While the apparatuses presented herein have been illustrated and described in detail and with reference to specific embodiments thereof, it is nevertheless not intended to be limited to the details shown, since it will be apparent that various modifications and structural changes may be made therein without departing from the scope of the inventions and within the scope and range of equivalents of the claims. For example, the valve component, valve body, and sealing element described herein may be modified to be of any shape. Moreover, the sealing element may be reinforced with any number of fabric layers, and may be constructed with any fabric material and with any elastomeric material.

In addition, various features from one of the embodiments may be incorporated into another of the embodiments. That is, it is believed that the disclosure set forth above encompasses multiple distinct inventions with independent utility. While each of these inventions has been disclosed in a preferred form, the specific embodiments thereof as disclosed and illustrated herein are not to be considered in a limiting sense as numerous variations are possible. The subject matter of the inventions includes all novel and non-obvious combinations and subcombinations of the various elements, features, functions, and/or properties disclosed herein. Accordingly, it is appropriate that the appended claims be construed broadly and in a manner consistent with the scope of the disclosure as set forth in the following claims.

It is also to be understood that terms such as “left,” “right,” “top,” “bottom,” “front,” “rear,” “side,” “height,” “length,” “width,” “upper,” “lower,” “interior,” “exterior,” “inner,” “outer” and the like as may be used herein, merely describe points of reference and do not limit the present invention to any particular orientation or configuration. Further, the term “exemplary” is used herein to describe an example or illustration. Any embodiment described herein as exemplary is not to be construed as a preferred or advantageous embodiment, but rather as one example or illustration of a possible embodiment of the invention. Additionally, it is also to be understood that the components of the fluid pump described herein, the fluid end assembly described herein, the valve components, valve body, and sealing element described herein, or portions thereof, may be fabricated from any suitable material or combination of materials, such as, but not limited to, plastics, metals (e.g., nickel, copper, bronze, aluminum, steel, etc.), metal alloys, elastomeric materials, etc., as well as derivatives thereof, and combinations thereof, unless otherwise specified. In addition, it is further to be understood that the steps of the methods described herein may be performed in any order or in any suitable manner.

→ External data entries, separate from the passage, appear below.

compound, space group, system, functional, theoretical direct band gap [eV]
rhombohedral Zn4BeS3Te2(11-20), R3m, 7.9 Å film, HSE12s, 2.855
Compound & Space group & Case & Method & Result \\
\hline
MgBe4SiP2 & R-3m, No. 166 & - & r2SCAN & mass density 2.30 g/cm^3; cohesive energy (E_coh) 3.80 eV per atom \\
La(OH)3·H2O & P1, No. 1 & - & r2SCAN+D4 & net magnetization 0.00 μB/atom \\
Cu4TiSe4 & I-42m & - & r2SCAN+rVV10 & mass density 5.88 g/cm^3; cohesive energy (E_coh) 4.15 eV per atom \\
Ta2Nb2B3C & Cmcm, No. 63 & - & PBE & E_f -0.74 eV per atom \\
GaSCl & Pca2_1, No. 29 & - & HSE06 & computed VBM–CBM gap 4.53 eV \\
KFe4O7 & P312, No. 149 & element: K & r2SCAN+U & computed bandgap of the K-filled structure 2.33 eV \\
GdB2C & Cmmm & - & r2SCAN & E_f -0.51 eV per atom \\
CuBS2 & I-42d, No. 122 & shells: Cu 3d S 3p & PBE-1/2 on Cu 3d and S 3p & difference between the minimum direct gap and the fundamental gap in PBE-1/2 applied to Cu 3d and S 3p 0.01 eV \\
CuScTi2S6 & P-31m & - & r2SCAN+rVV10 & E_f -1.48 eV per atom \\
ordered Cs0.25K0.75F & I-43m, No. 217 & - & HSE06 & computed VBM–CBM gap 7.68 eV \\
Li2HgSc2Te5 & P3m1, No. 156 & - & HSE06 & computed VBM–CBM gap 0.81 eV \\
YOF (yttrium oxide fluoride) & Imma, No. 74 & - & r2SCAN & net magnetization 0.00 μB/atom \\
Ir2HfSi & P6_3/mmc, No. 194 & - & r2SCAN & average volume per atom 15.9 A^3/atom \\
Sr(OH)F (strontium hydroxide fluoride) & Cm, No. 8 & - & r2SCAN+rVV10 & E_f -2.82 eV per atom \\
Cs2NbOBr5 & I4mm & - & r2SCANh & average volume per atom 35.0 A^3/atom \\
NiAlBO4 & Imma & - & r2SCAN+U & E_f -2.31 eV per atom \\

Finally, when used herein, the term “comprises” and its derivations (such as “comprising”, etc.) should not be understood in an excluding sense, that is, these terms should not be interpreted as excluding the possibility that what is described and defined may include further elements, steps, etc. Similarly, where any description recites “a” or “a first” element or the equivalent thereof, such disclosure should be understood to include incorporation of one or more such elements, neither requiring nor excluding two or more such elements. Meanwhile, when used herein, the term “approximately” and terms of its family (such as “approximate”, etc.) should be understood as indicating values very near to those which accompany the aforementioned term. That is to say, a deviation within reasonable limits from an exact value should be accepted, because a skilled person in the art will understand that such a deviation from the values indicated is inevitable due to measurement inaccuracies, etc. The same applies to the terms “about”, “around”, “generally”, and “substantially.”